A brand name is fabricated. Forget satirical stories of Hommos in Guinness books and flashy Lebanese fashion designers going to Hollywood. Lebanon, with no resources of its own, is more and more a label for an entertainment playground in the Middle East, something more deviant than Dubai, and now more foreigner-friendly than Cairo…“Ahlan wa sahlan” with open desperate broken arms, amenable also to nests of spies, glad to bow for anyone for the mighty dollar. While fuel tank prices reach the equivalent of days of food stipends, and social anger about uninhibited living costs reach levels similar to the 1958 small choked-trial -of -a- revolution.
Read all about it in a loaf of bread, the corruption of those in power revealed in every deal made with every cartel for every ingredient used to make 3aysh –Egyptian for bread— an Arabic equivalent to the word life: fuel and basic elements, flour and sugar. 3aysh in Lebanon.
The lottery seller goes back and forth looking for buyers on the Corniche.

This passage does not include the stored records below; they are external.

Estimates, from a fitted model

# ML-estimated melting point [K]; ML-estimated thermal conductivity κ [W/(cm K)]; ML-estimated energy of formation [eV/atom]
KLi(NH<sub>2</sub>)<sub>2</sub> is 577 0.022 -0.41
In2TeSe2 is 1072 0.011 -0.56
EuP2S3Se is 903 0.014 -0.88
Mo<sub>3</sub>Pb intermetallic is 1929 0.29 0.20
Na<sub>2</sub>ZrS<sub>3</sub> (sodium zirconium sulfide) is 1401 0.020 -1.70
Ag<sub>3</sub>B<sub>7</sub>O<sub>12</sub> is 1019 0.038 -2.15
Cs<sub>11</sub>Pr<sub>3</sub>WCl<sub>24</sub> (cesium praseodymium tungsten chloride) is 922 0.0047 -2.24
Cr0.06Fe0.94SnB2O6 is 1528 0.077 -2.23
Y<sub>26</sub>In<sub>9</sub>Ru<sub>8</sub> intermetallic is 1313 0.013 -0.51
Si<sub>6</sub>I<sub>4</sub>O<sub>2</sub> is 855 0.025 -0.68
TaO<sub>2</sub>I is 1503 0.033 -2.34
K<sub>2</sub>MgIr<sub>5</sub>O<sub>12</sub> (potassium magnesium iridium oxide) is 1522 0.042 -1.26
Er<sub>3</sub>Sc<sub>6</sub>CrCo<sub>3</sub>S<sub>18</sub> is 1597 0.017 -1.74
HoS0.9504Se0.0396O0.006 is 2487 0.25 -2.27
PbPd intermetallic (No. 194) is 989 0.35 -0.37
ScSbO3 (R-3c) is 1448 0.042 -2.66
YSe<sub>3</sub>O<sub>4</sub>F<sub>7</sub> is 536 0.011 -2.10
Zn<sub>5</sub>O<sub>3</sub> (zinc oxide) is 1263 0.040 -1.19
Rb<sub>2</sub>CdBr<sub>4</sub> (rubidium cadmium bromide) is 776 0.0068 -1.67
SrGe<sub>4</sub> (strontium germanide) is 932 0.09 -0.30
IF is 352 0.012 -0.87
Ho<sub>5</sub>Al<sub>3</sub> intermetallic is 1370 0.028 -0.43
CuSI<sub>2</sub>O<sub>11</sub> is 610 0.025 -0.63
TiMn intermetallic is 1671 0.23 -0.27
ReHO<sub>4</sub> is 507 0.026 -1.43
CoSbS3 is 939 0.021 -0.38
ScBr<sub>2</sub> (scandium bromide) is 1116 0.021 -1.83
SbF<sub>5</sub> is 374 0.026 -2.26
Nd2SnH4I4Br2 is 659 0.0066 -1.10
V<sub>7</sub>C<sub>3</sub> (vanadium carbide) is 2322 0.21 -0.50
SnTi<sub>3</sub> intermetallic is 1765 0.09 -0.38
CoHfSi (cobalt hafnium silicide) is 2129 0.063 -0.86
Neural-network predictions for possibly hypothetical materials (not simulated directly).

When CaMg15Si15Ru21 (P4mm) is calculated with ML-r²SCAN, the Debye characteristic temperature from the first moment of the phonon spectrum is 464 K. When SrNi3Pt2 (Pca21) is calculated with ML-r²SCAN, the resistivity scaling figure of merit ρλ for the best axis is 12.7 ×10⁻¹⁶ Ω m². We ran ML-r²SCAN on HfPt5Ge (P4/mmm) and found that its v_F,rms is 6.12 ×10⁵ m/s. We ran ML-r²SCAN+U and HSE06 on CaTiV2O8 (C2/m) and found that its centre of the most intense infrared absorption band is 648 1/cm. We ran ML-r²SCAN on Ta3Bi (Pm-3n) and found that its absorption cross section per unit volume of a small sphere in water from 700 to 1350 nm is 3.79 μm²/μm³. When Sr4RhO6 (R-3c) is calculated with ML-r²SCAN, the C12 is 78 GPa. We ran ML-r²SCAN+U on YHf2O5 (Cc) and found that its C12 is 116 GPa. We ran ML-r²SCAN+rVV10 on amorphous Al75Mo25 oxynitride with 18% N (remark: a learned potential made the glass) and found that its average bond length is 1.880 Å. When BaLa2Sn2Se (C2/m) is calculated with ML-r²SCAN+rVV10, the imaginary dielectric function ε_2(633 nm) is 11.8. When the junction between Ge and ZnSSe (Se fraction 0.625) on a (001) Mg0.6875Cd0.3125S substrate is calculated with ML-HSE06 + SOC, the estimated band gap of ZnS0.375Se0.625 is 2.39 eV. We ran ML-r²SCAN on Sr4Al6O12Te (I-43m) and found that its largest effective e_31 of a substrate-clamped film is 0.43 C/m2. We ran ML-r²SCAN+rVV10 on Zn2YMgTe4 (P2/m) and found that its C44 is 21.0 GPa.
C10H8MnO6 (#15) by ML-r²SCAN+rVV10 => me* 6.4 m₀
ThZr3S8 (#164) by ML-r2SCAN meta-GGA => me* 0.85 m₀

Predictions of a model fitted to DFT for materials that may not exist (not first-principles results)

With ML-r²SCAN+rVV10, we obtain for non-crystalline Hf17.9Ta8Ti4.8Zr1.3O68 (remark: a learned potential made the glass) a formation energy E_f of -3.48 eV/atom.

With ML-r²SCAN+rVV10, we obtain for amorphous In14Ge13Se60Te13 (remark: a learned potential made the glass) a formation energy E_f of -0.24 eV/atom.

Estimates from a network trained on simulations for real and hypothetical materials (not simulated directly):

Formula, Method, Remark, Valence-band edge of La0.5Bi0.5Al0.75Sc0.25O3 above that of Ba0.5Sr0.5TiO3 [eV]
interface of La0.5Bi0.5Al0.75Sc0.25O3 with Sr0.5Ba0.5TiO3 on a (001) AgNbO3 substrate, an ML model of a dielectric-dependent hybrid + spin-orbit coupling, this method failed a lab check, 0.16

1. a-Te-Se-Ga (15 at.% Se and 9 at.% Ga, balance Te): ML-r2SCAN with HSE06's shift (remark: a learned potential made the glass; this method failed a lab check) estimated Tauc gap 0.60 eV
2. (20-3)-oriented CuHgSiAsS2 surface in C2/m: ML-r2SCAN meta-GGA surface energy 0.28 J/m2
3. CsPbCuS2 in P2/c, Cs_{Pb}: ML-HSE06 hybrid DFT (remark: further charges may be stable) transition level above valence band (+1/0) 0.14 eV
4. AuAsO4 in C2/c, S_{O}: ML-HSE06 hybrid DFT (remark: further charges may be stable) transition level above valence band (+1/0) 0.64 eV
5. ScAl3NiO9 in P21/c, nickel vacancy migration, ion charge: 2, path: the easiest: ML-r2SCAN+U on a learned potential's paths migration barrier 2.86 eV
6. PtS2 monolayer on a Mo (111) electrode: ML-r2SCAN+rVV10 with HSE06 band edges (remark: this method failed a lab check) electron barrier 1.74 eV
7. h-BN monolayer on a NiAl (110) electrode: ML-r2SCAN+rVV10 with HSE06 band edges (remark: this method failed a lab check) electron barrier 3.43 eV
8. ScPt2 in Immm, (101) surface: ML-RPBE adsorption energy of H by RPBE -0.38 eV
9. Sr2CrO3F in P4/nmm: ML-r2SCAN+U bulk modulus 114 GPa
10. C16H38Cl2CoN6O8 in P-1: ML-HSE06 hybrid DFT estimated band gap 4.35 eV
11. a-SiTiTaON (25.1 at.% Si, 8.2 at.% Ti, 2.5 at.% Ta, 46.9 at.% O and 17.3 at.% N): an ML model of a learned potential density 3.19 g/cm³
12. palmierite-type Ba3P2O8 (0001) on a hexagonal GaN (11-20) substrate, lattice match 2: ML-r2SCAN+rVV10 (remark: this method failed a lab check) work of separation 0.60 J/m²
13. Hf2AlInCoB2 in Cmcm, neutral Al vacancy, Al-rich: ML-r2SCAN meta-GGA defect formation energy 2.00 eV
14. GeS2 in P42/nmc: ML-r2SCAN meta-GGA electronic permittivity by r2SCAN 5.75
15. amorphous Sr27Te73: ML-r2SCAN+D3 (remark: a learned potential made the glass) formation energy -0.68 eV/atom
16. amorphous P77Mg23 oxide: ML-r2SCAN+rVV10 (remark: a learned potential made the glass) formation energy -2.48 eV/atom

Machine-learning estimates for real and hypothetical materials:

| Formula | Functional | Density [g/cm³] |
|---|---|---|
| amorphous Se0.76Ge0.17As0.07 | an ML model of a learned potential | 4.00 |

If you are unsatisfied with this fabricated Lebanon; if this Lebanon strikes a dissonant tone with your notions of happiness; if you always find yourself here yearning to live somewhere else other than your country, if you stand behind people who are striving for fairer social security, adjustment of wages and costs of living, make your voice heard. Join the movement for secularism and oppose what’s being imposed on you.